The more I think about this article about the DJIA from The Big Picture, the more it bothers me.

The Dow Jones Industrial Average (DJIA) has always been my least-favorite of the broadly-quoted marked indices, despite being the one that the mainstream media follows most closely. First of all, it's price-weighted -- a relic of the days when the index was calculated by hand rather than computers. If one of the components splits its stock (which should be an entirely inconsequential even from an equity value and market cap perspective), it suddenly has half the weight in the index it did before, simply because it now has half the stock price and twice the shares. Second, the index only has 30 "representative" stocks, and it's not transparent why some companies are included and others are not -- it's not the top 30 largest companies, as some might think.

Now there are number of financial and industrial giants whose stocks have fallen below the $10 minimum that DJIA gives as its guideline for when a component will be replaced. (A $3.50 price for Citigroup means that it has 1/25th the weight of IBM, trading at over $90.) With the financials underweighted in the DJIA but in reality continuing to drag down the markets, the DJIA is now going to increasingly outperform the broad market... and the press will likely continue to report the "Dow" as the gospel for the state of the market until they either focus on this situation, or the index is corrected and fallen angels like Citigroup and GM are kicked out to the curb.

■ TASK A ■
According to the text on the DJIA, what minimum stock price does the index give as its guideline for when a component will be replaced?
■ TASK B ■
List every company that the text on the DJIA names as having a stock in the index.
■ TASK C ■
Decide whether each statement agrees with the text on the DJIA, answering yes or no and quoting the deciding words: (i) The DJIA is made up of the 30 largest companies. (ii) The mainstream media follows the DJIA more closely than the other indices. (iii) At a price of $3.50, Citigroup carries half the weight of IBM.

■ MATERIAL SHOWN ■
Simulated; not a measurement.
{"formula": "Cu2HgGeTe2Se2", "space_group": "C2", "property": "effective masses", "method": {"name": "HSE06 with spin–orbit coupling and without phonons, as the bare bands' conductivity masses, averaged over each edge's carriers at 300 K", "program": "dft"}, "notes": ["Coordinates of k are in the reciprocal axes of the conventional cell.", "The remaining notes are on the crystal's structure and ground state.", "r²SCAN+rVV10 puts Cu's and Ag's filled d levels too high, so such a compound's gap is typically 0.6 to 1.1 eV too narrow, and can close."], "caution": "Some of these results are doubtful; see the notes after them.", "structure": {"cell": {"a": 12.835, "b": 5.966, "c": 5.948, "beta": 116.71}, "sites": [["Cu", "4c", 0.25, 0, 0.2776], ["Hg", "2a", 0, 0.5038, 0], ["Ge", "2b", 0, 0.0314, 0.5], ["Te", "4c", 0.1417, 0.7775, 0.87], ["Se", "4c", 0.134, 0.2428, 0.3974]], "relaxed_in": "r²SCAN+rVV10", "starting_structure": "a calculated one from the Open Quantum Materials Database"}, "values": {"electron_mass_mₑ": 0.071, "electron_mass_in_the_lightest_direction_mₑ": 0.068, "electron_mass_in_the_heaviest_direction_mₑ": 0.074, "electron_density_of_states_mass_mₑ": 0.06, "effective_density_of_conduction_states_at_300_K_per_cm3": 3.7e+17, "hole_mass_mₑ": 0.36, "hole_mass_in_the_lightest_direction_mₑ": 0.2, "hole_mass_in_the_heaviest_direction_mₑ": 0.88, "hole_density_of_states_mass_mₑ": 0.35, "effective_density_of_valence_states_at_300_K_per_cm3": 5.2e+18}, "ground_state": {"method": "r²SCAN+rVV10", "program": "dft", "energy_above_hull_meV_per_atom": 21, "magnetic_order": "none"}, "notes_on_the_results": {"notes": ["Electrons at 300 K, from the DFT code's levels in HSE06, with spin–orbit coupling. The sums are on a k-mesh of 151,424 points, which is filled where there are carriers. HSE06's levels were found at 715 distinct points, and give a gap of 0.31 eV. The electrons lie in one valley at Γ. Another minimum is 0.16 eV further from the gap, in two valleys at the zone-boundary point k = (0.5, 0.5, −0.5).", "Over all their valleys, the conductivity mass is 0.068 mₑ along b, 0.070 at 26° from a and 0.074 at 26° from the normal to the ab plane, with a harmonic mean of 0.071. The density-of-states mass is 0.060 mₑ, and so the complexity factor is 0.8, which is that mass over the conductivity mass's harmonic mean in all three directions, both unrounded, to the power 3/2. Among the calculated states within 0.1 eV of the edge and the valleys within 0.2 eV, the next band lies at least 1.58 eV higher at the same wavevector.", "HSE06 can misplace one valley against another by 0.1 eV. The assured values, the least that are left with any one moved that far, though none beyond 0.2 eV is moved towards the edge, are 0.059 mₑ for the density-of-states mass and 0.8 for the complexity factor. With such a move either way, of the farther valleys too, or with none, the conductivity mass is estimated at 0.067 to 0.10 mₑ in whichever direction is then lightest, and 0.073 to 0.12 in the heaviest.", "By our limits, HSE06 was made self-consistent on a thinned k-mesh here. In our tests such a mesh left light masses up to 7% off where the direct gap was under 0.8 eV.", "The least direct gap is only 0.31 eV. Light masses often go nearly as that gap, and then share HSE06's error in it. Their mean at 300 K can be well above the mass at the edge itself.", "Holes at 300 K, from the DFT code's levels in HSE06, with spin–orbit coupling. The sums are on a k-mesh of 58,752 points, which is filled where there are carriers. HSE06's levels were found at 843 distinct points, and give a gap of 0.31 eV. The holes lie in one valley at Γ.", "Over all their valleys, the conductivity mass is 0.20 mₑ at 24° from the normal to the ab plane, 0.43 along b and 0.88 at 24° from a, with a harmonic mean of 0.36. The density-of-states mass is 0.35 mₑ, and so the complexity factor is 1.0, which is that mass over the conductivity mass's harmonic mean in all three directions, both unrounded, to the power 3/2. Among the calculated states within 0.1 eV of the edge, the next band lies at least 0.08 eV lower at the same wavevector.", "The edge itself lies off its valley's centre, 0.01 eV nearer the gap, where the first two levels part. The distance to the next band is taken from their mean.", "The least direct gap is only 0.32 eV. Light masses often go nearly as that gap, and then share HSE06's error in it. Their mean at 300 K can be well above the mass at the edge itself."], "on_the_method": {"known_error": "We have no test on so narrow a gap, and in our tests on 15 crystals without moments and with gaps over 1 eV, HSE06's electron masses were typically 10% from the measured ones, while holes' are less sure."}}, "run_times": {"this_property": ["HSE06 single point with band energies, 2 runs (8 atoms, 75 k-points): 2.0 min (bands at 2 k-points) and 2.3 min (bands at 5 k-points) on 16 vCPUs (AMD EPYC).", "HSE06 single point (8 atoms, 75 k-points): 86 s on 16 vCPUs (AMD EPYC).", "r²SCAN single point with band energies, 2 runs (8 atoms, 32 k-points, bands at 88 k-points): 32 to 35 s each on 4 vCPUs (AMD EPYC).", "HSE06+SOC single point with band energies, 170 runs (8 atoms, 32 k-points): from 7.8 min (bands at 1 k-point) to 20 min (bands at 10 k-points) on 16 vCPUs (AMD EPYC), summing to 38 h.", "Together these used 613 vCPU-hours."]}}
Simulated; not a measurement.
{"formula": "CuUO4", "space_group": "P2_1/c", "property": "relaxed structure and formation energy", "method": {"name": "r²SCAN", "program": "dft", "known_error": "On compounds of Pa to Cm in our tests, with or without rVV10, it missed over 50 measured formation enthalpies by 0.07 to 0.08 eV per atom and 147 volumes by 2.2% on average."}, "notes": ["A learned potential took the relaxation's first steps, and DFT finished it. No distortion of lower symmetry was looked for, except any that an order of spins or orbitals brings, so the crystal may be unstable against one.", "The values with spin–orbit coupling rest on a further run, with no atom moved and the spins started along c. All the others leave it out. With Pa to Cm we haven't tested the coupling's effect on the formation energy against measurement, and it can differ much between functionals and between programs.", "The hull is built from a list of measured and predicted phases of these elements, in the same method. Most of those were relaxed by a learned potential and then loosely by DFT, which in a few left the potential's cell as it was.", "In our tests the cohesive energies of 22 transition metals missed by 0.4 eV per atom on average, and a compound carries its elements' errors in proportion.", "In our tests the cohesive energies of Th to Cm missed by up to 1 eV per atom.", "A label such as O1 counts that element's sites, in the structure's order.", "The formation energy is relative to fcc Cu, α-U and O₂ molecules.", "Our list of phases has no other structure of this formula, so none was compared.", "Uranium has no stable isotope, so this crystal is radioactive.", "Its gap is called direct or indirect in the zone of the magnetic cell, which is twice as large as the crystal's primitive cell and folds its bands.", "r²SCAN can choose the wrong magnetic order, or give one to a crystal that really has none."], "caution": "Some of these results are doubtful; see the notes after them.", "values": {"formation_energy_eV_per_atom": -2.408, "energy_above_hull_meV_per_atom": 9, "cohesive_energy_eV_per_atom": 5.86, "band_gap_eV": 1.19, "gap_is_direct": false, "least_direct_gap_eV": 1.22, "density_g_per_cm3": 7.72, "volume_Å3_per_atom": 13.1, "magnetic_order": "antiferromagnetic", "kind_of_order_is_decided_in_this_method": true, "net_moment_μB_per_formula_unit": 0.0, "formation_energy_with_spin_orbit_eV_per_atom": -2.446, "band_gap_with_spin_orbit_eV": 1.1, "dimensions_of_bonding": 3, "is_polar": false, "nearest_neighbours_Å": {"U–O": 1.9, "Cu–O": 1.93}, "neighbours": {"Cu": "6 O (2 at 1.93, 2 at 1.94 and 2 at 2.66 Å) [CuO₄ square]", "U": "6 O (2 at 1.90, 2 at 2.17 and 2 at 2.25 Å, the nearest two 180° apart) [UO₆ octahedron, uneven bonds]", "O1": "1 U at 1.90 Å and 2 Cu at 1.94 and 2.66 Å", "O2": "1 Cu at 1.93 Å and 2 U at 2.17 and 2.25 Å"}, "shortest_distances_of_other_pairs_Å": {"Cu–U": 3.3, "Cu–Cu": 3.99, "U–U": 3.99}, "lowest_mixture_of_other_formulas": [{"formula": "CuU3O10", "space_group": "P-1", "share_of_atoms": 0.778, "formation_energy_eV_per_atom": -2.887, "structure_is_from": "the Materials Project"}, {"formula": "CuO", "space_group": "C2/c", "share_of_atoms": 0.222, "formation_energy_eV_per_atom": -0.771, "structure_is_from": "the Materials Project"}], "energy_above_that_mixture_meV_per_atom": 9}, "structure": {"cell": {"a": 5.454, "b": 4.976, "c": 6.232, "beta": 111.58}, "sites": [["Cu", "2a", 0, 0, 0], ["U", "2d", 0.5, 0, 0.5], ["O", "4e", 0.1871, 0.2067, 0.4242], ["O", "4e", 0.3302, 0.6813, 0.6603]], "relaxed_in": "r²SCAN", "before_relaxation": {"source": "a calculated one from the Materials Project", "space_group": "P2_1/c", "cell": {"a": 5.518, "b": 5.025, "c": 6.271, "beta": 111.73}, "sites": [["Cu", "2a", 0, 0, 0], ["U", "2d", 0.5, 0, 0.5], ["O", "4e", 0.1888, 0.2095, 0.4267], ["O", "4e", 0.3314, 0.683, 0.6637]]}}, "notes_on_the_results": {"notes": ["Through its 6 O, Cu shares edges with 2 U, and corners with 4 Cu (Cu–O–Cu 119°) and 4 U. Through its 6 O, U shares edges with 2 Cu, and corners with 4 Cu and 4 U (U–O–U 129°).", "The relaxed crystal is itself among the listed phases, one from the Materials Project, and the Materials Project or the COD lists a sample in its space group.", "Without a U, the gap in r²SCAN of a compound with moments on an open d shell can be several times too narrow."]}, "run_times": {"relaxation_and_ground_state": ["r²SCAN single point, 9 runs (12 atoms): from 19 s (120 k-points, light settings) to 45 s (150 k-points, spin-polarised, light settings) on 4 vCPUs (AMD EPYC), summing to 5.4 min.", "r²SCAN single point, 13 runs (spin-polarised): from 19 s (12 atoms, 120 k-points, light settings) to 63 s (24 atoms, 120 k-points) on 16 vCPUs, summing to 7.6 min.", "r²SCAN relaxation (12 atoms, 120 k-points, spin-polarised, 8 steps): 62 s on 16 vCPUs (AMD EPYC).", "r²SCAN single point with band energies, 4 runs (24 atoms, spin-polarised): from 31 s (24 k-points, bands at 12 k-points) to 2.1 min (120 k-points, bands at 141 k-points) on 16 vCPUs (AMD EPYC), summing to 5.9 min.", "r²SCAN+SOC single point with band energies (24 atoms, 24 k-points, bands at 12 k-points): 2.7 min on 16 vCPUs (AMD EPYC).", "Together these used 4.9 vCPU-hours."]}}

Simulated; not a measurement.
{"formula": "Pd2Ga", "space_group": "Pnma", "property": "relaxed structure and ground state", "method": {"name": "r²SCAN+D3", "program": "dft", "in_general": "The crystal is relaxed with density functional theory in a plane-wave PAW code, using r²SCAN+D3, with spin. That is r²SCAN, a meta-GGA functional, with the D3(BJ) correction for dispersion forces. DFT starts from a learned potential's guess (PET-MAD or PET-OMat) where that lies near the starting structure, and from the starting structure too where the guess goes far. A few collinear magnetic orders are tried wherever a moment survives, and the relaxation keeps the starting symmetry unless such an order lowers it. All this is at 0 K, for perfectly ordered crystals, without zero-point energy, spin–orbit coupling or a Hubbard U. D3 adds an attraction between pairs of atoms, whose strength goes by their elements and their numbers of neighbours. It is used with Becke–Johnson damping and without its three-body term. D4 has one, but its pair terms differ too, since they depend on charges and have other fitted numbers. In the binding between layers, chains or molecules, that difference outweighed the triples in about half of 38 crystals that we compared. For some elements the pairs' strength can change abruptly with the number of neighbours, which put steps of up to 75 meV per atom in the energies of their measured crystals as we scaled the cells. Such steps turned up with Cr, Mn, Fe, Co, Ni, Ge, Mo, Tc, Ru, Pd, In, Sn, W, Re, Tl and Pb, though seldom with some of them."}, "notes": ["The dispersion term of r²SCAN+D3 can change abruptly with an atom's number of neighbours. As we scaled measured crystals' cells, this put steps of up to 2 meV per atom in the energies of some with Pd. We didn't check this crystal or its elements' references for such a step. One could make its cell and energy wrong."], "structure": {"cell": {"a": 5.487, "b": 4.041, "c": 7.757}, "sites": [["Pd", "4c", 0.0413, 0.25, 0.2082], ["Pd", "4c", 0.164, 0.25, 0.5664], ["Ga", "4c", 0.204, 0.25, 0.8925]], "relaxed_in": "r²SCAN+D3", "starting_structure": "a measured one from the Crystallography Open Database", "before_relaxation": {"space_group": "Pnma", "cell": {"a": 5.483, "b": 4.056, "c": 7.786}, "sites": [["Pd", "4c", 0.0429, 0.25, 0.2106], ["Pd", "4c", 0.1651, 0.25, 0.5666], ["Ga", "4c", 0.2016, 0.25, 0.8932]]}}, "values": {"volume_Å3_per_atom": 14.33, "density_g_per_cm3": 10.91, "formation_energy_eV_per_atom": -0.662, "band_gap_eV": 0.0, "magnetic_order": "none"}, "measured": ["Measured at 295 K: a = 5.483 Å, b = 4.056 Å and c = 7.786 Å (Kovnir et al., Zeitschrift für Kristallographie - New Crystal Structures 223, 7, 2008; COD 8102983). The relaxed volume is 0.7% smaller. In the measured cell, the relaxed fractional coordinates put every atom within 0.03 Å of its measured place."], "notes_on_the_results": {"notes": ["Relaxed Pd₂Ga: space group Pnma, 12 atoms in the primitive cell, 14.33 Å³ per atom, 10.91 g/cm³", "Neighbours: Pd1 has 5 Ga (2 at 2.55, 1 at 2.61 and 2 at 2.84 Å) and 8 Pd at 2.81 to 2.97 Å. Pd2 has 5 Ga (4 at 2.54 and 1 at 2.98 Å) and 8 Pd at 2.81 to 2.97 Å. Ga has 10 Pd at 2.54 to 2.98 Å. The shortest Ga–Ga distance is 3.45 Å.", "Formation energy: −0.662 eV per atom, from fcc Pd (space group Fm-3m, ferromagnetic in r²SCAN+D3, unlike the real metal; the moments lower it by about 10 meV per atom) and α-Ga (space group Cmce).", "Magnetism: no moments. No lower state came from starting with parallel spins.", "Band gap (r²SCAN+D3): none, so it is a metal. The density of states at the Fermi level, averaged over about 0.1 eV, is 0.39 per eV per atom."]}, "run_times": {"this_calculation": ["r²SCAN+D3 single point, 5 runs (12 atoms): from 9 s (48 k-points, spin-polarised) to 28 s (480 k-points) on 4 vCPUs (AMD EPYC), summing to 83 s.", "r²SCAN+D3 relaxation, 2 runs (12 atoms, 5 steps): 7 s (210 k-points) and 12 s (480 k-points) on 16 vCPUs (AMD EPYC).", "r²SCAN+D3 single point with band energies (12 atoms, 280 k-points, bands at 240 k-points): 11 s on 16 vCPUs (AMD EPYC).", "s-dftd3, D3 dispersion energies at several volumes (12 atoms): 1 s on 4 vCPUs (Intel Xeon).", "Together these used 14 vCPU-minutes."]}}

■ FINAL ANSWER A ■
$10

■ FINAL ANSWER B ■
Citigroup, IBM, GM

■ FINAL ANSWER C ■
(i) No: "it's not the top 30 largest companies"
(ii) Yes: "the one that the mainstream media follows most closely"
(iii) No: "it has 1/25th the weight of IBM"